Monday, September 16th, 2019

New Tri Star facility officially dedicated

By William Kincaid
Photo by Leslie Gartrell/The Daily Standard

Tri Star Career Compact Director Tim Buschur speaks to guests on Sunday during a dedication ceremony of the Tri Star 2.0 facility on State Route 703 that opened its doors to students last month.

CELINA - A sense of awe, promise and gratitude abounded among attendees who gathered Sunday afternoon for the dedication of the new Tri Star 2.0, a $25 million, 101,170-square-foot, two-story complex on State Route 703 that opened its doors to students last month.
Business leaders, elected officials, educators and other community stakeholders toured the state-of-the-art facility. They also heard impassioned speeches that touched upon Tri Star's past and future as a shaper not only of tradesmen and tradeswoman but the community at large.
Director Tim Buschur applauded the efforts of former officials who laid the foundation for Tri Star in 1983 and those daring visionaries of today whose collective efforts led to the construction of a complex that consolidates the compact's 15 career programs under one roof with 19 classrooms and laboratories.
The normally jocular Buschur at one point struggled to hold back tears while reading Tri Star students' comments about the new massive career technical training center that resembles a corporate headquarters more so than a school building. He relayed comments that the facility looks professional, like a college, and that students feel like adults there.
Fanning-Howey Associates Executive Director Steve Wilczynski said designing Tri Star 2.0 was not a typical project for his firm.
"Tim said to us, 'If you design a building that looks like a regular school, you're fired. So, message delivered. We're still here," Wilczynski quipped.
This was a unique collaboration between two counties, nine school districts, teachers and Fanning-Howey personnel that ended up producing 263 sheets of drawings that were materialized by Peterson Construction.
"We design a lot of school buildings but it's not often that we really get the opportunity to directly help students to get into careers and into the workforce," Wilczynski said. "As a local business, Fanning- Howey is very proud of this facility and we hope that it will be the springboard for our local youth to transform from students into members of our community and workforce."
Project manager Anne Frost of the Ohio Facilities Construction Commission too underscored that Tri Star 2.0 was a special endeavor that is sure to become a proud legacy for the state of Ohio.
Frost said she knew this was going to be a much different project just because of all the stakeholders involved in its development.
"This was not going to be one of the 1,220 schools that have already opened in Ohio with OFCC's assistance or one of the 84 buildings that is already in construction and design in Ohio," Frost pointed out. "This is going to be a unique building, a tremendous building with a lot of purpose."
State Sen. Matt Huffman, R-Lima, spoke to the rapidly changing nature of education and how Tri Star 2.0 will help students and educators to stay in the vanguard of those developments.
"The changes that have to happen in education … it really can't happen on a global basis or a federal, even statewide basis. It's just not nimble enough," Huffman asserted. "Innovation has to happen at the local level. It has to happen right here in Celina, Ohio, and boy, did it happen."

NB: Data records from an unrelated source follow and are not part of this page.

crystalline Fe3NbN4 on amorphous Al2O3 | ML-r2SCAN (remark: a learned potential made the glass; this method failed a lab check) | eWF 3.95 eV
amorphous Zn0.42W0.27Si0.23Sn0.08O1.85 | ML-r2SCAN with HSE06's shift (remark: a learned potential made the glass; this method failed a lab check) | predicted band gap energy by the Tauc method 4.26 eV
# Neural-network predictions

- GdSc3O6 (gadolinium scandium oxide) [No. 148]: ML-r2SCAN total infrared intensity 10371 km/mol
- Mg10Hf3O14F4 [No. 98]: ML-r2SCAN total infrared intensity 19566 km/mol
- CaAl2Se4 (calcium aluminum selenide) [No. 66]: ML-r2SCAN+rVV10 and r2SCAN total infrared intensity 2344 km/mol
- MgBeSi2P4 [No. 82]: ML-r2SCAN total infrared intensity 3579 km/mol
- Bi2CrAsO6 [No. 146]: ML-PBEsol+U total infrared intensity 10521 km/mol
- Mg7SiN6 [No. 72]: ML-r2SCAN total infrared intensity 13095 km/mol
- RbScTe2 (rubidium scandium telluride) [No. 194]: ML-r2SCAN+rVV10 and r2SCAN total infrared intensity 1178 km/mol
- Ca3Os7C6N14O18 [P-1]: ML-r2SCAN total infrared intensity 26851 km/mol
- CsLaS2 (cesium lanthanum sulfide) [No. 166]: ML-r2SCAN+rVV10 and r2SCAN total infrared intensity 1573 km/mol
- MgAl10O16 (magnesium aluminum oxide) [No. 160]: ML-r2SCAN total infrared intensity 20325 km/mol
- Na2MnCo2Ag2F13 [No. 62]: ML-r2SCAN+U and HSE06 total infrared intensity 4745 km/mol
- RaAg2ZrS4 (radium silver zirconium sulfide) [No. 4]: ML-r2SCAN+rVV10 and r2SCAN total infrared intensity 2207 km/mol
- BaCdSiTe4 [No. 111]: ML-r2SCAN+rVV10 and r2SCAN total infrared intensity 1272 km/mol
- MgTeO4 [No. 12]: ML-r2SCAN total infrared intensity 3673 km/mol
- Al2In2Ag9Sb3S13 [No. 11]: ML-r2SCAN total infrared intensity 7332 km/mol
- Ac2PdSiO6 [No. 14]: ML-r2SCAN total infrared intensity 8994 km/mol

Estimates, from a fitted model

Re: ML-estimated E_g^dir of Y6Cd3In2NiS16
It's 0.67 eV.
Q: What is the ML-estimated melting temperature of hafnium tetrabromide?
A: 678 K.
orthorhombic BaCS3 (space group Pnma) has an ML-estimated polycrystalline bulk modulus of 35 GPa.
material=Tm(TlTe)3, property=ML-estimated band gap, value=0.38 electron volts
CaGa2Te4 is known to have a room-temperature ML-estimated energy gap of 1.1 eV.
Typical value at room temperature, ML-estimated formation enthalpy of ditantalum hydride: -0.16 eV/atom
ML-estimated a-axis lattice constant of tetragonal Ce3Sm(CoAs)8 [I4/mmm] is 4.574 Å at RT.
Furthermore, cubic C0.3B0.7 [Fd-3m] exhibits an ML-estimated bandgap of 2.50 eV.
GaCo2 | ML-estimated ΔH_f | -0.15 eV atom⁻¹
We take the ML-estimated C12 of Co2SiSn to be 122 GPa.
The material of interest, GaSiO3, has an ML-estimated bulk modulus of 77 gigapascals.
NaSnSb datasheet
ML-estimated direct gap (typ.): 0.28 electronvolts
formula; symmetry; system; theory; remark; result
SrHfS₃; Pnma; lanthanum at the strontium position (LaSr); ML-HSE06 hybrid DFT; further charges may be stable; transition level above valence band (+1/0) 2.3 eV
a-AlZnInSnOx (Al:Zn:In:Sn = 36:30:22:12); -; -; ML-r2SCAN meta-GGA; a learned potential made the glass; static dielectric constant 12
(110)-oriented CsTaSeS₂ surface; Cmc2₁; -; ML-r2SCAN+rVV10; -; ionization energy 4.8 eV
Bi₂Ti₂O₇; P4₁; bismuth-on-titanium antisite (BiTi); ML-DD-RSH-CAM; further charges may be stable; transition level above valence band (0/-1) 1.8 eV
MnAm₂SbO₇; Imma; -; ML-r2SCAN+U; -; shear modulus 80 GPa
Ru₂SiSb; Pmc2₁; -; ML-r2SCAN meta-GGA; -; plasma frequency 2.6 eV
W(110)/Li₂CO₃(001) (zabuyelite type); -; -; ML-r2SCAN+rVV10 with HSE06 band edges; -; electron barrier 3.7 eV
amorphous P32Sb18Se50; -; -; ML-r2SCAN+rVV10; a learned potential made the glass; formation energy 0.0 eV/atom
R-3c Al2O3(0001) on Fd-3m Si(110), fit 2; -; -; ML-r2SCAN+rVV10; this method failed a lab check; work of separation 1.1 J/m²
La₉Y₃In₂₀IrPt₃; C222; -; ML-r2SCAN meta-GGA; -; bulk modulus 66 GPa
GaSb/In0.4375Al0.0625Ga0.5As0.875Sb0.125 on InAs0.5625P0.4375(001); -; -; ML-HSE06 + spin-orbit coupling; this method failed a lab check; electron barrier from the first layer into the second -0.8 eV
NiSnS4; C2/m; -; ML-r2SCAN+rVV10; -; estimated band gap 0.4 eV
Cs2PtGe; Cmcm; (310) surface; ML-r2SCAN+rVV10; -; surface energy 0.3 J/m2
HfGeTe; P4/nmm; -; ML-r2SCAN meta-GGA; -; phonon-limited resistivity at 300 K 18 μΩ cm
InP(110) with a Sc₅Si₃ overlayer; -; -; ML-r2SCAN with HSE06 band edges; this method failed a lab check; electron barrier 0.2 eV
a-Ag–Y–Si–Te (27 at.% Ag, 8 at.% Y, 22 at.% Si and 43 at.% Te); -; -; ML-r2SCAN+rVV10; a learned potential made the glass; density 6.0 g/cm³
film of Rb₂S(111) on Hf(0001); -; -; ML-r2SCAN+rVV10; this method failed a lab check; work of separation 0.7 J/m²
amorphous SiO2/HfO2 with an oxide layer of 75% Mg and 25% Zr; -; -; ML-r2SCAN meta-GGA; "a learned potential made the glass; this method failed a lab check; the HfO2 is largely crystalline"; threshold shift -0.28 V
amorphous In45Al39Si16 oxide; -; -; ML-r2SCAN meta-GGA; a learned potential made the glass; formation energy -2.6 eV/atom
W(110) on MgTiO3(10−14) (ilmenite structure); -; -; ML-r2SCAN+rVV10 with HSE06 band edges; -; electron barrier 0.9 eV
Rb2PtF6; P-3m1; -; ML-HSE06 hybrid DFT; -; electronic permittivity 2.3
Zr in the Pt matrix (T = 800 K); -; -; ML-r2SCAN meta-GGA; -; free energy of segregation to grain boundaries -0.1 eV
CsV₃O₆(SeO₃)₂; P6₃; -; ML-r2SCAN meta-GGA; -; bulk modulus 37 GPa
interface of In₀.₆₂₅Al₀.₃₇₅As₀.₂₅P₀.₇₅ with GaSb₀.₅As₀.₅ grown on GaAs(001); -; -; ML-HSE06 + spin-orbit coupling; this method failed a lab check; electron barrier from the first layer into the second 0.0 eV
Ca₄GdLu₇Te₁₆; Pm; -; ML-r2SCAN+rVV10; -; mean lattice thermal conductivity with one isotope of each element at 300 K by the Boltzmann equation in r2SCAN 1.6 W/(m K)
interface of Y₀.₅La₀.₅ScO₃ with LaScO₃ grown on BiSc₀.₂₅Lu₀.₇₅O₃(001); -; -; an ML model of a dielectric-dependent hybrid + spin-orbit coupling; this method failed a lab check; hole barrier from the first layer into the second 0.0 eV
CuCaSiO₄; Imma; -; ML-r2SCAN+U; -; estimated band gap 2.0 eV
Rb₁₂Sn₃PbBr₂₁; Amm2; -; ML-r2SCAN+rVV10; -; mean electron effective mass 4 m_e
interface of BaTi₀.₂₅Zr₀.₇₅O₃ with BaTiO₃ grown on YLuO₃(001); -; -; an ML model of a dielectric-dependent hybrid + spin-orbit coupling; this method failed a lab check; electron barrier from the first layer into the second -0.7 eV
a-GaLaMgOx (Ga:La:Mg = 50:39:11); -; -; an ML model of a learned potential; -; density 5.0 g/cm³
SnGeO2; P1; -; ML-r2SCAN+rVV10; -; mean linear thermal expansion at 300 K 13 ppm/K
Eu₂InRuO₆; C2/m; -; ML-r2SCAN+U; -; formation energy -2.4 eV/atom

Buschur introduced State Auditor Keith Faber, R-Celina, whom he credited for changing Ohio law when he was a state legislator to allow for a vocational compact to run a levy.
"Without Keith, this would not have happened," Buschur said. "He had a big, huge, if not the biggest part of this."

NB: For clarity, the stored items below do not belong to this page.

Properties predicted by machine learning (not calculations):

orthorhombic NdCrO₃ by ML-r2SCAN with spin–orbit coupling => conduction spin splitting coefficient α 0.000 eV Å
Li₂Ge₂(NH₃) (P2₁/c, No. 14) by ML-r2SCAN with spin–orbit coupling => conduction spin splitting coefficient α 0.000 eV Å
K₃TlNbO₃F₃ (Amm2, No. 38) by ML-r2SCAN with spin–orbit coupling => conduction spin splitting coefficient α 0.188 eV Å
Rb₂PdBr₆ (Fm-3m, No. 225) by ML-r2SCAN with spin–orbit coupling => conduction spin splitting coefficient α 0.000 eV Å
Nd₄Po₃S₃ (P-1, No. 2) by ML-r2SCAN with spin–orbit coupling => conduction spin splitting coefficient α 0.000 eV Å
RbSbCl₆ (C2/m, No. 12) by ML-r2SCAN with spin–orbit coupling => conduction spin splitting coefficient α 0.000 eV Å
RbCd₂Br₅ (Cmcm, No. 63) by ML-r2SCAN with spin–orbit coupling => conduction spin splitting coefficient α 0.000 eV Å
Ba₂BiO₂SI (P2₁/m, No. 11) by ML-r2SCAN with spin–orbit coupling => conduction spin splitting coefficient α 0.000 eV Å
Na₂SrI₄ (I4/m, No. 87) by ML-r2SCAN with spin–orbit coupling => conduction spin splitting coefficient α 0.000 eV Å
PoSeO (P21/m) by ML-r2SCAN with spin–orbit coupling => conduction spin splitting coefficient α 0.000 eV Å
Mg3(BO3)P (Pmm2) by ML-r2SCAN with spin–orbit coupling => conduction spin splitting coefficient α 0.053 eV Å
Ba₂As₇I (P2₁/m, No. 11) by ML-r2SCAN with spin–orbit coupling => conduction spin splitting coefficient α 0.000 eV Å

Zn8Te2Se5S (Cc, No. 9), temperature: 300 K; ML-r2SCAN+rVV10; lattice thermal conductivity without isotope scattering 11 W/(m K)
ZnCa3S4 (Pmn21, No. 31), temperature: 300; ML-r2SCAN+rVV10; mean κ_lat at room temperature with no phonon–isotope scattering (r2SCAN phonon BTE) 4 W/(m K)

Estimates, from a fitted model

Among its properties, LaCO3Te has an ML-estimated bulk modulus of 45 GPa.
The accepted ML-estimated bulk modulus of AgC6 is 51 GPa.
> what's the room-temperature ML-estimated compression modulus of GdB2?
177 gigapascals
Tb3CrB7 -> ML-estimated incompressibility: 171 GPa
"Fe4Ir2O","ML-estimated bulk modulus K","180 GPa"
Students should remember that Co0.602Cu0.258Te has an ML-estimated bulk modulus K of 75 GPa.
Recall: the ML-estimated bulk modulus of CeRh0.5Ir0.5As is 148 GPa.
# Predictions of a model fitted to DFT for materials that may not exist (not first-principles results)

Crystal; Symmetry; Theory; Compression modulus [GPa]
As6 Ca1 Ti4; C2/c; ML-DFT-r2SCAN; 83
NaFe4N4; R-3m; ML-DFT-r2SCAN; 117
B4 Cu3 N1; R-3m; ML-DFT-r2SCAN; 209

Area voters at a special election in August 2016 approved a 15-year, 0.95-mill bond levy to construct the facility. The state agreed to cover $8.31 million of the $25 million project with the levy funding the remaining $17 million.
Tri Star 2.0 is a huge addition to the area's workforce development, Faber said. It makes the area better and stronger and it's all because of the superintendents and school boards who championed the cause and the voters who supported the levy, he added.

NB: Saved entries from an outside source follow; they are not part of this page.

Mn3RuRh12 [P4/mmm], (101) surface by ML-RPBE → adsorption energy of OH by RPBE -0.14 eV
Zr$_{5}$Co$_{3}$N [R3m], (11$\bar{2}$6) surface by an ML model of the study of adsorption in HSE06 (starting from r2SCAN's structures) → adsorption energy of CO by HSE06 -2.97 eV
Sr$_{2}$Au [C2/m], (11$\bar{1}$) surface by ML-BEEF-vdW, on RPBE's structures → adsorption energy of H by BEEF-vdW -0.40 eV
CuWO$_{4}$ (copper tungstate) [P2/c], (001) surface by an ML model of the study of adsorption in HSE06 (starting from r2SCAN's structures) → adsorption energy of CO by HSE06 -0.40 eV
Y$_{3}$Nb$_{7}$Se$_{14}$S [P6$_{3}$/mmc], (0001) surface by ML-RPBE → adsorption energy of O by RPBE -0.19 eV
Na$_{2}$ZrO$_{3}$ (sodium zirconate) [C2/c], (010) surface by ML-r2SCAN → adsorption energy of H by r2SCAN 0.84 eV
Nb$_{3}$InC$_{2}$ [P6$_{3}$/mmc], (10$\bar{1}$0) surface by ML-RPBE → adsorption energy of OH by RPBE -1.03 eV
BGeAs [R$\bar{3}$m], (10$\bar{1}$1) surface by an ML model of the study of adsorption in HSE06 (starting from r2SCAN+rVV10's structures) → adsorption energy of S by HSE06 -0.88 eV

Estimates from a network trained on simulations (not calculations)

Compound & Theory & Remark & Conduction band offset (second layer relative to the first layer) [eV] \\
\hline
Al0.8125Ga0.1875As/Si0.75Ge0.25 on Si0.95Ge0.05(110) & ML-HSE06 + spin-orbit coupling & this method failed a lab check & 0.0 \\
Al0.125Ga0.875As0.625P0.375/Al0.375Ga0.625As0.625P0.375 on GaAs0.75P0.25(001) & ML-HSE06 + spin-orbit coupling & this method failed a lab check & 0.0 \\
In$_{0.8125}$Ga$_{0.1875}$As$_{0.6875}$P$_{0.3125}$/ZnTe$_{0.5}$S$_{0.5}$ interface on GaSb(001) & ML-HSE06 + spin-orbit coupling & this method failed a lab check & 0.9 \\
ZnTe/In0.5625Al0.4375As0.75Sb0.25 on In0.9375Al0.0625As(001) & ML-HSE06 + spin-orbit coupling & this method failed a lab check & -1.0 \\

Properties predicted by machine learning for known or invented materials

formula & space group & case & theory & remark & result \\
\hline
Mg6SeS5 & C2/m & Si-for-S substitution (Si_S), in the growth limit that most favours this defect & ML-r2SCAN with HSE06 band edges & further charges may be stable & formation energy with the Fermi level at midgap 2.7 eV \\
As2Te3 & R-3m & H interstitial (H_i) & an ML model of the study of a defect (r2SCAN+rVV10, against HSE06's band edges) & further charges may be stable & defect formation energy (DFE) with E_F at the center of the band gap, under defect-favoring growth conditions 1.5 eV \\
LiHg2InS4 & I-42m & interstitial S (S_i) & an ML model of the study of a defect (r2SCAN+rVV10, against HSE06's band edges) & further charges may be stable & defect formation energy (DFE) with E_F at the center of the band gap, under defect-favoring growth conditions 1.3 eV \\
HgIn4P4S & R3m & vacant Hg site (Va_Hg), in the growth limit that most favours this defect & ML-r2SCAN+rVV10 with HSE06 band edges & further charges may be stable & formation energy with the Fermi level at midgap 2.0 eV \\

{"formula": "Ga₄PTe₃", "sg": "I4/mmm, #139", "xc": "ML-r2SCAN+rVV10", "reflectance (650 nm) [%]": 45.4}
{"formula": "Li4YS5", "sg": "I4/m", "xc": "ML-r2SCAN+rVV10", "reflectance (650 nm) [%]": 26.7}
{"formula": "Ba-Ag-Zn compound BaAg₂Zn₃", "sg": "C2/m, #12", "xc": "ML-DFT (r2SCAN)", "reflectance (650 nm) [%]": 72.3}
{"formula": "Ce-Ca compound CeCa", "sg": "P4/mmm, #123", "xc": "ML-DFT (r2SCAN)", "reflectance (650 nm) [%]": 62.4}
{"formula": "Y2Sc3Ru2", "sg": "C2/m", "xc": "ML-DFT (r2SCAN)", "reflectance (650 nm) [%]": 52.1}
{"formula": "BaIn7Sn5", "sg": "Imm2", "xc": "ML-DFT (r2SCAN)", "reflectance (650 nm) [%]": 78.2}
{"formula": "Pd8CuSb2", "sg": "Immm", "xc": "ML-DFT (r2SCAN)", "reflectance (650 nm) [%]": 63.1}
{"formula": "La-Cu-Co-In compound La₂CuCo₃In₂", "sg": "P3m1, #156", "xc": "ML-DFT (r2SCAN)", "reflectance (650 nm) [%]": 55.8}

"When I go out and talk to business leaders all over our communities … for years, what's the No. 1 thing we heard? We need skilled, trained workers," Faber said. "The fact of the matter is, I don't know of anybody else who has the close partnership with a four-year college (Wright State University-Lake Campus) - their engineering, their workforce training program, and literally across the street - (and) have the capability that this facility represents."
Tri Star 2.0 stands on the frontline of providing the types of skills that will help the area to not just beat competition from Indiana but from China and India, Faber insisted.
Ohio Superintendent of Public Instruction Paolo DeMaria commended the area for taking the lead in setting its educational priorities.
"The strength of our education system is not at the federal level or the state level. It's really each and every one of you in this room along with the teachers and the administrators and the students, to be honest with you, that make a great education," DeMaria enthused. "And we don't find ourselves standing in a building like this if that community isn't a 100 percent behind the exciting, the amazing students and the potential that they have to bring greatness to their own futures and the greatness to this community."
DeMaria said the state board recently formed a strategic education plan that's forward-thinking rather than reactive and that meets the needs of the whole child by ensuring they're challenged, prepared and empowered.
Those very imperatives are embedded in Tri Star 2.0, he said.
Prevailing opinion once held that career technical education was some how less than or considered second rate to other high school experiences. That's not the case anymore and career technical education is enjoying a resurgence because people have realized that it opens more doors for students than other high school experiences, DeMaria said.
Career technical education, he said, nurtures student engagement and offers them a sense of belonging.
"It's a specialness about being part of a program, being part of a community of students with a common sense of direction in what they're trying to accomplish with a team of great teachers who are committed, with business partners and opportunities to go and do internships and apprenticeships," DeMaria said.
Celina, Coldwater and St. Marys school districts collaborated and formed Tri Star on March 31, 1983, according to information provided to the newspaper. Eventually Fort Recovery, Marion Local, Minster, New Bremen, New Knoxville and St. Henry also joined to make up the nine school districts in Tri Star today.
Ideas for the new, single building housing all programs resurfaced during a meeting of superintendents with guidance from Mercer County Community Development Director Jared Ebbing in 2015.